#### [Task item]
In the passage on regional magazines below, for which readers does such a magazine present your county at its finest?

#### [Text block]
++++++++++++++++++++
Because you are going to give your hard-earned ‘me’
time to it. This means you are not going to be doing something else,
like a chore. Reading may be a chore to some. So, entertain. Or say
something important that they haven’t heard before somewhere else.
‘Local’

has power in this respect.

A magazine doesn’t
normally shout though. If it is a regional magazine, like Archant
Life’s, it will help you navigate your world, ease your passage through
a constantly changing current of daily affairs, which it deftly puts on
hold for a while.

It tells you what’s on, shows you an ad for a
new shopping development where you might spend your money, reviews a
restaurant where you might see people you know because they read the
article too. It connects. It presents your county at its finest for
ABC1 readers who enjoy the finer things in life.
++++++++++++++++++++
#### [Supplied material]
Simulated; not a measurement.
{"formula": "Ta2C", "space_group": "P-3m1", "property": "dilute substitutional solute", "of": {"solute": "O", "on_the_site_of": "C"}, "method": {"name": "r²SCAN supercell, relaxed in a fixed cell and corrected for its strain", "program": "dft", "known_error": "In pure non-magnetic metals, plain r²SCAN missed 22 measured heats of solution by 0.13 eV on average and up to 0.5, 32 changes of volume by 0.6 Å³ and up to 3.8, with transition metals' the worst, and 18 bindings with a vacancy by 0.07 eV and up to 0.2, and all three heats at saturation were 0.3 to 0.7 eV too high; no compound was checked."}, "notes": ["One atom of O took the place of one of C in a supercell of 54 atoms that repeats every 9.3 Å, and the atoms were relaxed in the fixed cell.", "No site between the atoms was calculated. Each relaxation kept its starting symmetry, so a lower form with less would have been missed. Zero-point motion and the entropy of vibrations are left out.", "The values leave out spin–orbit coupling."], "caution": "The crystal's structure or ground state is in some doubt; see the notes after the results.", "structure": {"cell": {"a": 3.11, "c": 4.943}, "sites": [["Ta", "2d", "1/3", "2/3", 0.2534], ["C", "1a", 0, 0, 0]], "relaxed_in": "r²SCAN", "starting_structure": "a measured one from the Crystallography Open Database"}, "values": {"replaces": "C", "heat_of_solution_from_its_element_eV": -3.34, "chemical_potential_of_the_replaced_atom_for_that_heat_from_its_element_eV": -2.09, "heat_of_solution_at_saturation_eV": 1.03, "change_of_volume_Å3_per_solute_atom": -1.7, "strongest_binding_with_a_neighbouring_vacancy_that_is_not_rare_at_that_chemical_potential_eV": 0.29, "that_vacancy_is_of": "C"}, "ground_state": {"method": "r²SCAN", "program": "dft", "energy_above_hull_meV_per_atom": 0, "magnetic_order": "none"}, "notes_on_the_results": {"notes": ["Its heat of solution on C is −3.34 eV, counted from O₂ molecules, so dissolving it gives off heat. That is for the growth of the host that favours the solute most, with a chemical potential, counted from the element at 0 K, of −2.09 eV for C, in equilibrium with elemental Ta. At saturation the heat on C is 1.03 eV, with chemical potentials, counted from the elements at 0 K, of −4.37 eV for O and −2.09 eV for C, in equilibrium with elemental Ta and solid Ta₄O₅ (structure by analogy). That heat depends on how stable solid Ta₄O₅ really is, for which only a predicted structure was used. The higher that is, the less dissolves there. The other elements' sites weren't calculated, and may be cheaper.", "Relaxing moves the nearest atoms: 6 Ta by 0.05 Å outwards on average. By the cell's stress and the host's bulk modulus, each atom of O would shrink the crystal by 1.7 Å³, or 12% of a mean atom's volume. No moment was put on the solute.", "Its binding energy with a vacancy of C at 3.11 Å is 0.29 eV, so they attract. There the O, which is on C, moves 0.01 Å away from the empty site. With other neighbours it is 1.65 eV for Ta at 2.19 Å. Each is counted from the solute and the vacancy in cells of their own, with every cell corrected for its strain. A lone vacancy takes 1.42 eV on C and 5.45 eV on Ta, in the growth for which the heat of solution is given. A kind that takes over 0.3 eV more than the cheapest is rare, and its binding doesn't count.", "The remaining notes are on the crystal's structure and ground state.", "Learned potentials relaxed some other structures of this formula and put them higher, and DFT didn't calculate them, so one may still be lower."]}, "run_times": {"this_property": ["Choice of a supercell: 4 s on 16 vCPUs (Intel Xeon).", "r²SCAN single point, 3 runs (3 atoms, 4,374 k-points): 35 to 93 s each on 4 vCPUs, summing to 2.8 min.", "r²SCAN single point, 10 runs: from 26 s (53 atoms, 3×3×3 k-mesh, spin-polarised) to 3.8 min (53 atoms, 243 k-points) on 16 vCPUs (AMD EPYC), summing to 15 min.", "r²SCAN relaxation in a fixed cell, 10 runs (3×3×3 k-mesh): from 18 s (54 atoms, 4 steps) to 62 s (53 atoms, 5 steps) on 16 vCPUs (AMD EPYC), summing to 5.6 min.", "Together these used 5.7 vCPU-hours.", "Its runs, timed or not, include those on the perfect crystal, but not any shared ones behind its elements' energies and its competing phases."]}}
++++++++++++++++++++
#### [Solution for this exercise]
ABC1 readers who enjoy the finer things in life.